2
$\begingroup$

How to prove that?

$$\int_0^1 \frac{1 - e^{-t} - e^{-1/t}}{t}\ \text{d}t = \gamma$$

where $\gamma = 0.5772156649015328606065\ldots$ is the Euler-Mascheroni constant.

Additional question: is there a way to evaluate it via Residues Theorem too?

$\endgroup$

closed as off-topic by Carl Mummert, Pragabhava, Qwerty, Daniel W. Farlow, suomynonA Oct 24 '16 at 22:54

This question appears to be off-topic. The users who voted to close gave this specific reason:

  • "This question is missing context or other details: Please improve the question by providing additional context, which ideally includes your thoughts on the problem and any attempts you have made to solve it.
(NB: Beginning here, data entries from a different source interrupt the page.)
DFT results

With CHGNet 0.3.0 (machine-learned potential), we obtain for half-Heusler lanthanum platinum bismuthide an average volume per atom of 28.2 Å³/atom.

Calculations on MgMnO2 (I41/amd) with PBE+U yield a formation energy of -2.51 eV atom⁻¹.

Calculations on a free-standing 2D crystal of ZrSnS4 (fixed TiSnS4 cell) with DFT (PBEsol) yield a WF of 6.19 eV.

Calculations on RuCrCN (R3m) (at 5 GPa) with DFT (PBE) yield an a-axis lattice constant of 3.012 Å, a lattice parameter c of 14.50 Å, a calculated density of 7.830 g/cm^3, a mean NN distance of 1.985 Å and a mean distance d_avg of the 6 nearest atoms from the Ru site of 2.182 Å.

Calculations on LiInCl2 (P4/mmm) with HSE06 hybrid DFT yield a calculated lowest direct band-gap energy E_dir of 3.328 eV.

With rSCAN, we obtain for delta2-molybdenum mononitride (biaxially strained by +1.5% in the (11-20) plane) an average DOS within approximately ±0.2 eV of the Fermi level of 0.487 states/eV per atom and a Fermi-surface average of vF of 6.811 10⁵ m/s.

With rev-vdW-DF2, we obtain for MoHfTe4 (P-6m2) an average DOS within approximately ±0.2 eV of the Fermi level of 0.302 states/eV per atom.

With SevenNet-l3i5 (machine-learned potential), we obtain for wurtzite SiGe (P63mc) a Hill shear modulus of 38.52 GPa, an aggregate Young's modulus Y (VRH) of 98.08 GPa and a relative total energy (P3m1 phase taken as zero) of 26.00 meV atom⁻¹.

Calculations on GeTeO4 (Cmmm) with MACE-MPA-0+D3(BJ) (machine-learned potential) yield an average volume per atom of 12.0 Å³/atom.

With DFT (PBE), we obtain for indium (C2/m) a shortest distance between indium and a neighbouring atom of 3.128 Å.

Calculations on WC-type NbN (P-6m2) (+0.75% biaxial strain in the (11-20) plane) with DFT (PBE) (remark: without LO-TO splitting) yield an ω_max(Γ) of 503 cm-1.

With B3LYP, we obtain for CaCd2P2 (P-3m1) a calculated lowest direct band-gap energy E_dir of 2.195 eV. In experiments on CaCd2P2 (P-3m1), the band gap is 1.58 eV (powder, photoluminescence).

Calculations on CaZn2Sb2 (P-3m1) with DFT (PBEsol) yield an average DOS within approximately ±0.2 eV of the Fermi level of 0.046 states/eV per atom.

With DFT (PBE), we obtain for B1 lead(II) telluride an average volume per atom of 35.3 Å³/atom. Measurements on PbTe (Fm-3m) find a volume of 33.90 Å³/atom (diffraction).

Calculations on LiNbS2 (P-6m2) (biaxially strained by -1% in the (0001) plane) with DFT (PBE) yield an average DOS within approximately ±0.4 eV of the Fermi level of 0.328 states/eV per atom, an E_strained − E_unstrained of 1.855 meV atom⁻¹ and an average in-plane stress (σxx + σyy)/2 (tensile > 0) of -1.797 GPa.

Calculations on PtFe (R-3m) (+4.5% shear strain between [0001] and [1-100]) with MEAM (force field) yield an E_strained − E_unstrained of 4.921 meV atom⁻¹ and a τ of 2.511 GPa.

Calculations on rocksalt sodium bromide (Fm-3m) with PBE+D3(BJ) (remark: without LO-TO splitting) yield an ω_max(Γ) of 146 cm-1. In experiments on NaBr (Fm-3m), the highest zone-centre phonon is 135 cm⁻¹ (film, far-infrared transmission).

With SevenNet-l3i5 (machine-learned potential), we obtain for SnSiC2 (P3m1) (P3m1-type order, 38% pairs of dissimilar atoms) an average volume per atom of 13.2 Å³/atom.

With PW91, we obtain for InAuO (Cmme) (15 GPa) an average DOS within approximately ±0.4 eV of the Fermi level of 0.147 states/eV per atom.

Calculations on ScGaZnO4 (R3m) with DFT (PBE) yield a calculated density of 4.946 g/cm^3, a mean NN distance of 1.990 Å, an a-axis lattice constant of 3.313 Å, a lattice parameter c of 25.87 Å and a mean distance d_avg of the 6 nearest atoms from the Sc site of 2.161 Å.

Calculations on Mo2Se3Te (P3m1) with PET-OMat-S (machine-learned potential) (remark: doubtful: it includes the strain energy of another functional's geometry) yield a formation energy of -0.55 eV atom⁻¹.

With GW (G0W0 from PBE), we obtain for Al3Sb2As (P3m1) a calculated energy gap of 1.13 eV.

With optB86b-vdW, we obtain for MgTaNbO6 (P-421m) (remark: doubtful: it includes the strain energy of another functional's geometry) a formation energy of -2.96 eV atom⁻¹.

With B3LYP, we obtain for magnesium hafnate (P4mm) a calculated lowest direct band-gap energy E_dir of 4.404 eV.

With vdW-DF-C09, we obtain for NiAsTe (Immm) a formation energy of 0.05 eV atom⁻¹.

Calculations on LuAgZnP2 (P3m1) with PET-MAD-S 1.6 (machine-learned potential) (remark: without LO-TO splitting) yield an ω_max(Γ) of 307 cm-1.

Calculations on titanium monofluoride (P63/mmc) (10 GPa) with DFT-LDA yield a calculated energy gap of 0.00 eV.

With DFT-LDA, we obtain for a free-standing 2D crystal of GeSSe (uniaxial strain εyy = -1.2%, y in-plane and ⊥ shortest lattice vector) (remark: doubtful) a WF of 5.53 eV.

Calculations on ScGe2SbTe5 (P3m1) ((10-10) biaxial strain, ε∥ = +1%, ε⊥ = 0) with DFT-LDA yield a harmonic mean of the directional hole effective masses of 0.151 m_e.

Calculations on HfZrMo2N4 (P-6m2) with DFT (PBE) yield an a-axis lattice constant of 2.964 Å, a lattice parameter c of 23.40 Å, a calculated density of 9.654 g/cm^3, a mean NN distance of 2.210 Å, a shortest center-to-vertex distance in the Hf coordination polyhedron of 2.317 Å and a largest Hf–ligand distance in the first coordination shell of 2.317 Å.

With DFT-LDA, we obtain for SRO (I4/mcm) an average volume per atom of 11.6 Å³/atom. When SrRuO3 (Pnma) is measured, the volume is 12.08 Å³/atom (diffraction).

Calculations on CuBiBr2I2 (P2/m) (4.5 GPa) with PET-OMAD-S+D3(BJ) (machine-learned potential) yield an average volume per atom of 25.9 Å³/atom.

{"compound": "Ru3RhPt2", "space_group": "P3m1, #156", "method": "DFT-LDA", "remark": "doubtful: it includes the strain energy of another functional's geometry", "ΔHf [eV atom⁻¹]": 0.0}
Calculated properties

When WGeSi (space group P-62m) is calculated with PET-OMat-S (machine-learned potential) (remark: without LO-TO splitting), the highest phonon wavenumber at q = 0 (without LO–TO splitting) is 401 1/cm.
We ran PET-OMAD-S (machine-learned potential) on L12 TiRh$_{3}$ (+3% uniaxial strain along [001]) and found that its lowest ω$_{opt}$(Γ) (< 0 if imaginary) is 152.9 1/cm.
We ran DFT (r2SCAN) on Ga$_{3}$In$_{2}$As$_{4}$Sb (space group Imm2) (remark: doubtful: the gap is so narrow that the bands may be crossed or inverted) and found that its computed direct gap E$_{g}$,dir is 0.027 eV.
We ran MN12-SX on Y$_{2}$GeBrCl (space group C2/m) and found that its computed E$_{gap}$ is 0.63 eV.
When BGaAl3As5 (space group Imm2) is calculated with GFN1-xTB (tight binding), the lowest ω$_{opt}$(Γ) (< 0 if imaginary) is 23.45 1/cm.
We ran EV93 on MnGa$_{2}$S$_{2}$O$_{2}$ (space group C2) (remark: not the ground state) and found that its net magnetic moment μ is 0.71 μ_B/atom.
When WMnFeAl (space group F-43m) is calculated with SevenNet-0 (machine-learned potential), the V/N is 12.8 A^3/atom.
When InGaB$_{4}$N$_{6}$ (space group Cm) is calculated with DFT (r2SCAN), the lowest ω$_{opt}$(Γ) (< 0 if imaginary) is 52.33 1/cm.
We ran PET-OMAD-S (machine-learned potential) on Pb$_{4}$SSe$_{2}$Te (space group R3m) and found that its V/N is 28.9 A^3/atom.
When RbNaI$_{2}$O$_{6}$ (space group Pm) is calculated with SevenNet-0 (machine-learned potential) (remark: without LO-TO splitting), the highest phonon wavenumber at q = 0 (without LO–TO splitting) is 779 1/cm.
When B3 magnesium telluride (+2.4% uniaxial strain along [001]) is calculated with PET-OMat-S (machine-learned potential), the V/N is 34.7 A^3/atom. Experimentally, unstrained MgTe (P63mc) has a volume of 33.00 Å³/atom (diffraction).
We ran AK13 on gallium antimonate (space group P2/c) (remark: doubtful) and found that its m$_{h}$* (harmonic average over directions) is 6.893 m_0.
We ran DFT-PBEsol on RbCsGaF$_{5}$ (space group Pmmm) and found that its B$_{0}$ is 25 GPa.
We ran PET-OMAD-S (machine-learned potential) on Al$_{5}$PSb$_{4}$ (space group I-4) (+2.4% biaxial strain in the (001) plane) and found that its V/N is 27.7 A^3/atom.
When Ca2MgY3Te3Se3 (space group Cm) is calculated with DFT-PBEsol, the longitudinal wave speed c$_{L}$ in a polycrystal is 4.389 km s⁻¹, the polycrystalline shear wave velocity is 2.487 km s⁻¹ and the Debye temperature (elastic) is 278.6 K.
We ran rigid-ion Morse (force field) on barium zinc oxide (space group Cmcm) (-1% biaxial strain in the (001) plane) and found that its strain energy E$_{s}$ is 2.016 meV/atom and its average in-plane stress (tensile positive) is -2.133 GPa.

This information helps others identify where you have difficulties and helps them write answers appropriate to your experience level." – Carl Mummert, Pragabhava, Qwerty, Daniel W. Farlow, suomynonA
If this question can be reworded to fit the rules in the help center, please edit the question.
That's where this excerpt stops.